In message <[email protected]>, David Greenman writes:
>>In message <[email protected]>, "John R. LoVerso" writes:
>>
>>>But, consider going back to the discusssions leading up to the Host
>>>Requirements
>>>RFC (1122). The particular problem was that the original timeout value for
>>>keepalives was tiny (a few minutes). 1122 dictated the corrections for
>>>this.
>>>Here are the important points from section 4.2.3.6:
>>
>>But RFC 1122 pretty much entirely predates the "modern internet user". While
>>I fully supported the policy back then, I no longer do.
>>
>>I still think the right thing is:
>>
>> default to keepalives.
>> set the timeout to a week.
>
> I don't support increasing the default timeout. That would cause problems
>for a lot of server systems that rely on the relatively short two hour default.
>The best I think you could do would be to increase it to something like
>12-24 hours as a default, but even that might be problematical.

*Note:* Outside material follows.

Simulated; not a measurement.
{"formula": "Sr4Al6O12Te", "space_group": "I-43m", "property": "lattice thermal conductivity", "of": {"temperature_K": 600}, "method": {"name": "the phonons' Boltzmann equation with three-phonon, four-phonon and isotope scattering, and wave-like tunnelling between branches, on forces from r²SCAN", "program": "The DFT code, phono3py 4.13 and FourPhonon 1.3, with our own scripts for the force constants", "known_error": "In our tests near 300 K, some in PBEsol, crystals that were too anharmonic for this method or had imaginary modes came out at 0.3 to 4 times the measured value."}, "notes": ["The crystal is taken as perfectly ordered, and any mixing of its elements on one kind of site, as in a solid solution, would usually lower the conductivity, and greatly if their masses differ widely.", "Wavevectors q are in the reciprocal axes of the conventional cell.", "The values leave out spin–orbit coupling.", "The remaining notes are on the crystal's structure and ground state.", "The gap in r²SCAN is typically 20 to 30% too narrow, by our tests.", "With spin–orbit coupling a gap in r²SCAN is usually too narrow, so it needn't be nearer the real one than the gap without."], "caution": "Some of these results are doubtful; see the notes after them.", "values": {"conductivity_W_per_m_K": null}, "structure": {"cell": {"a": 9.393}, "sites": [["Sr", "8c", 0.2075, 0.2075, 0.2075], ["Al", "12d", 0.25, 0.5, 0], ["O", "24g", 0.1564, 0.1564, 0.4653], ["Te", "2a", 0, 0, 0]], "relaxed_in": "r²SCAN", "starting_structure": "a calculated one from the Materials Project"}, "ground_state": {"method": "r²SCAN", "program": "dft", "energy_above_hull_meV_per_atom": 0, "magnetic_order": "none"}, "notes_on_the_results": {"notes": ["The conductivity isn't settled, since at 600 K the calculated widths of its phonons are on average 8.7% of their frequencies, and we trust this perturbation theory only up to 8%. Without four-phonon scattering, whose calculated rates are unsure once they are so high, the mean width would be 5.7%. The fitted force constants give no imaginary phonon.", "The solution itself came to 1.32 W/(m K), as a mean over directions. That and the figures below may be far off, and count as no values. In our tests, crystals that were too anharmonic mostly came out at 0.4 to 0.9 times their measured conductivities, but CuI at 4 times. The force constants were fitted to the forces in 48 randomly displaced supercells, with Born charges found by perturbation theory with r²SCAN.", "The heat capacity is 2.07 MJ/(m³ K). In displacements as large as classical thermal motion's, the cubic forces are 21% of the harmonic ones. The strongest bonds set that figure, which says little of a loosely held atom. Over all the modes, most of which carry little heat, the phonons' widths are on average 8.7% of their frequencies, and would be 5.7% without four-phonon scattering. Four-phonon collisions make 22% of the scattering of those that carry the heat.", "Half of the heat is carried by phonons below 249 cm⁻¹, and nine tenths below 545, in a spectrum that reaches 963 and whose widest gap runs from 714 to 837. Half is carried by free paths of over 1.2 nm, in modes that hold 5.5% of the heat capacity. Half is carried by phonons that are faster than 2.5 km/s, and half by those that live longer than 0.34 ps. These medians follow whichever modes still carry the heat, so more scattering can raise them.", "By frequency, in steps of 100 cm⁻¹ from zero, the shares of the heat are 40, 6, 10, 15, 14, 10 and 3%, with 3% above 700. By branch, counted from the lowest at each wavevector, the first 6 carry 14, 11, 8, 2, 1 and 2%, and the other 63 together 62%.", "These are the 8 modes with the largest shares of the heat on this mesh of 343 wavevectors, each with its number of equivalent wavevectors, its frequency, speed and lifetime, and their joint share: branch 1 at q = (1/7, 1/7, 0), ×12, 20 cm⁻¹, 2.7 km/s, 13 ps, 9.4%; branch 3 at q = (1/7, 1/7, 0), ×12, 43 cm⁻¹, 4.0 km/s, 3.1 ps, 4.9%; branch 2 at q = (1/7, 1/7, 0), ×12, 25 cm⁻¹, 2.7 km/s, 5.8 ps, 4.3%; branch 2 at q = (2/7, 1/7, 1/7), ×24, 39 cm⁻¹, 2.1 km/s, 3.9 ps, 2.6%; branch 2 at q = (2/7, 2/7, 0), ×12, 39 cm⁻¹, 2.4 km/s, 4.0 ps, 1.6%; branch 1 at q = (2/7, 0, 0), ×6, 35 cm⁻¹, 2.5 km/s, 5.7 ps, 1.5%; branch 2 at q = (2/7, 0, 0), ×6, 35 cm⁻¹, 2.5 km/s, 5.7 ps, 1.5%; branch 48 at q = (3/7, 2/7, 1/7), ×48, 490 cm⁻¹, 4.7 km/s, 0.30 ps, 1.5%. The modes nearest Γ also stand for the longer waves that the mesh misses, so their shares, and those of the lowest frequencies, depend on the mesh. The four-phonon rates are sampled at random, so the lifetime and share of a mode that is scattered mostly that way can be far off.", "It would be 16% higher without four-phonon scattering, 1% higher with one isotope of each element, and the same by relaxation times, which treat every collision as resisting the flow. Tunnelling between modes gives 53% of it, or 0.70 W/(m K), which is left out of the shares of the heat above. Our own correction for the longest sound waves, which phono3py's mesh samples poorly, gives 4% of the conductivity. In grains of 100 nm, whose walls scatter every phonon, it is 1.28 W/(m K), or 97% as much. Of the heat in those grains, tunnelling aside, half is carried below 268 cm⁻¹ and nine tenths below 549, and the lowest three branches carry 30%. Tunnelling isn't calculated again for the mean values without four-phonon scattering, with one isotope of each element and in grains, but is held at 0.70 W/(m K).", "By the fitted force constants, the lowest optical mode at Γ is 70 cm⁻¹, with 66% of its kinetic energy on Te and 21% on Sr; and the lowest mode of the waves that double the cell, at N, is 21 cm⁻¹, with 43% of its kinetic energy on Sr, 43% on Te and 10% on O. Under 40 cm⁻¹ the fit can be off by tens of cm⁻¹, and can hide a weak instability.", "At 600 K its phonons are strongly damped. Heat then also shifts their frequencies, which is left out, and can change the value by a third or more.", "A separate calculation of its harmonic spectrum, by frozen waves, found no imaginary mode at its own wavevectors."]}, "run_times": {"this_property": ["Drawing of randomly displaced supercells: 1 s on 4 vCPUs (AMD EPYC).", "r²SCAN single point, 48 runs: from 8 s (69 atoms, 4 k-points) to 43 s (115 atoms, 2×2×2 k-mesh) on 16 vCPUs (AMD EPYC), summing to 12 min.", "r²SCAN single point, 4 runs: from 13 s to 17 s (both of those: 69 atoms, 2 k-points) on 4 vCPUs (AMD EPYC), summing to 60 s.", "r²SCAN DFPT permittivity and Born charges with their ground state (23 atoms, 3×3×3 k-mesh, further k-points of its own for the field's response): 15 s on 16 vCPUs (AMD EPYC).", "phono3py and FourPhonon, phonon Boltzmann transport with three-phonon scattering and randomly sampled four-phonon processes, after a fit of force constants to given forces (23 atoms, 343 three-phonon q-points): 1.9 min on 16 vCPUs (AMD EPYC).", "Together these used 3.8 vCPU-hours."]}}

> Actually, I think we should leave it alone. I don't mind if people add an
>rc.conf variable, however.
First of all, our current default is not two hours, but to kill
after 4 hours idle followed by no response for 20min:
net.inet.tcp.keepidle: 14400
net.inet.tcp.keepintvl: 150
So anyone depending on two hours are screwed already.
How about this then:
net.inet.tcp.always_keepidle: 86400 /* new variable */
net.inet.tcp.always_keepintvl: 64800 /* new variable */
net.inet.tcp.keepidle: 14400
net.inet.tcp.keepintvl: 150
net.inet.tcp.always_keepalive: 1
This will have all sockets have keepalives, but if the program
specifically sets keepalives, it gets the shorter timeout.
--
Poul-Henning Kamp FreeBSD coreteam member
[email protected] "Real hackers run -current on their laptop."
FreeBSD -- It will take a long time before progress goes too far!